Students will identify the types of debris that are prevelant in marine debris.
Activity: Marine Debris Timeline* , laminated images of each item (see answers), a physical representation of each item, and the Answers
Reference Material: "What is Marine Debris?"
Worksheet: The What, Where, and Why of Marine Debris
* This can be a digital timeline that can be manipulated on a Smartboard or Chromebooks, mini-timelines given to partners, or a large timeline that is completed in a group.
Ask students to help generate a list of things they threw in the garbage over the last 24 hours. Create a list of their answers on the board. Ask them what they think happened to a specific item after it was thrown away. Ask students to choose an item from the list and discuss its possible fate with a neighbor.
Explain that much of what we throw away does not find its way to the city or county landfill. Items that can be recycled often end up as litter that is carried via stormwater and wind to our waterways. Some litter is intentionally dumped from cruise ships and other sources. All this litter becomes marine debris. Explain that they are going to think critically about the life cycles of this debris by using an interactive timeline.
Share the Marine Debris Timeline, the real-world items (these can be used to think critically about each item - what is it made of? how thick is it? etc), and the laminated images of each item. Ask students to pair-up to determine their predictions of how long each item takes to break-up in the environment. Have them place the laminated image of each item next to the amount of time they predict it takes to breakdown. After the specified time, ask teams to share their predictions. What did they get right? What surprised them? What do they notice about items that breakdown quickly? (they are made of organic materials) What are most items made of that take hundreds to thousands of years? (plastic) Remind them that every plastic item every made still exists: diapers, bottles, straws, etc.

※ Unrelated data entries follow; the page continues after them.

DFT (r2SCAN) predicts that Tb2OSeF2 in P63/m, hexagonal has a frequency of the strongest IR mode of 450 cm-1, an absolute infrared intensity of the most intense band of 677 km/mol, a sum of infrared (IR) band intensities of 2906 km/mol and a max. polar LO freq. of 534 cm-1.
r2SCAN+U and HSE06 predicts that Mg5VO6 in C2/m, monoclinic has a frequency of the strongest IR mode of 408 cm-1, an absolute infrared intensity of the most intense band of 1654 km/mol, a sum of infrared (IR) band intensities of 7059 km/mol and a max. polar LO freq. of 707 cm-1.
DFT (r2SCAN) predicts that Zn2InPN4 in Pmn21, orthorhombic has a frequency of the strongest IR mode of 832 cm-1, an absolute infrared intensity of the most intense band of 1464 km/mol, a sum of infrared (IR) band intensities of 7941 km/mol and a max. polar LO freq. of 959 cm-1.
DFT (r2SCAN) predicts that pyrochlore calcium pyrotantalate has a frequency of the strongest IR mode of 333 cm-1, an absolute infrared intensity of the most intense band of 5929 km/mol, a sum of infrared (IR) band intensities of 17252 km/mol and a max. polar LO freq. of 779 cm-1.
r2SCAN+rVV10 and r2SCAN gives CuAsO4 in C2/m a frequency of the strongest IR mode of 531 cm-1, an absolute infrared intensity of the most intense band of 1655 km/mol, a sum of infrared (IR) band intensities of 3923 km/mol and a max. polar LO freq. of 753 cm-1.
r2SCAN+U and HSE06 gives sodium manganese silicate (Na2MnSiO4) in Pc, monoclinic a frequency of the strongest IR mode of 880 cm-1, an absolute infrared intensity of the most intense band of 747 km/mol, a sum of infrared (IR) band intensities of 3886 km/mol and a max. polar LO freq. of 983 cm-1.
DFT (r2SCAN) gives K3VO(CO3)(O2)2 in Cm, monoclinic a frequency of the strongest IR mode of 1580 cm-1, an absolute infrared intensity of the most intense band of 1468 km/mol, a sum of infrared (IR) band intensities of 4697 km/mol and a max. polar LO freq. of 1628 cm-1.
DFT (r2SCAN) gives Sr(IO3)2·H2O in C2/c a frequency of the strongest IR mode of 3588 cm-1, an absolute infrared intensity of the most intense band of 1496 km/mol, a sum of infrared (IR) band intensities of 6997 km/mol and a max. polar LO freq. of 3606 cm-1.
r2SCAN+rVV10 and r2SCAN predicts that CdZnTeSe in Cc, monoclinic has a frequency of the strongest IR mode of 175 cm-1, an absolute infrared intensity of the most intense band of 142 km/mol, a sum of infrared (IR) band intensities of 619 km/mol and a max. polar LO freq. of 229 cm-1.
DFT (r2SCAN) predicts that Sr5Si2N6 in C2/c has a frequency of the strongest IR mode of 806 cm-1, an absolute infrared intensity of the most intense band of 2355 km/mol, a sum of infrared (IR) band intensities of 12848 km/mol and a max. polar LO freq. of 889 cm-1.
DFT (r2SCAN) predicts that Na2MoO2F4 in P21/c, monoclinic has a frequency of the strongest IR mode of 946 cm-1, an absolute infrared intensity of the most intense band of 471 km/mol, a sum of infrared (IR) band intensities of 2540 km/mol and a max. polar LO freq. of 1024 cm-1.
DFT (r2SCAN) gives antifluorite lithium telluride a frequency of the strongest IR mode of 251 cm-1, an absolute infrared intensity of the most intense band of 915 km/mol, a sum of infrared (IR) band intensities of 915 km/mol and a max. polar LO freq. of 334 cm-1.
DFT (r2SCAN) predicts that Ba3SrO4 in Cmmm, orthorhombic has a frequency of the strongest IR mode of 91 cm-1, an absolute infrared intensity of the most intense band of 1125 km/mol, a sum of infrared (IR) band intensities of 5782 km/mol and a max. polar LO freq. of 423 cm-1.
r2SCAN+rVV10 and r2SCAN gives magnesium telluride (MgTe) in R-3m, rhombohedral a frequency of the strongest IR mode of 248 cm-1, an absolute infrared intensity of the most intense band of 365 km/mol, a sum of infrared (IR) band intensities of 440 km/mol and a max. polar LO freq. of 298 cm-1. Experiment gives MgTe (phase not stated) a zone-centre LO phonon of 292 cm⁻¹ (300 K, Raman spectroscopy).
r2SCAN+rVV10 and r2SCAN gives KPt2Se3 in R-3m, rhombohedral a frequency of the strongest IR mode of 228 cm-1, an absolute infrared intensity of the most intense band of 115 km/mol, a sum of infrared (IR) band intensities of 293 km/mol and a max. polar LO freq. of 232 cm-1.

Pair up and explore "What is Marine Debris?". Have students work together to explore this resource. Ask them to refer back to the list of items they threw away in the past 24 hours. Are those items represented in the list of types of marine debris? How does litter become marine debris? What are the primary sources of marine debris?
Complete The What, Where, and Why of Marine Debris worksheet. Give students access to "What is Marine Debris?".
Assessment: Completed worksheets and observation during discussions.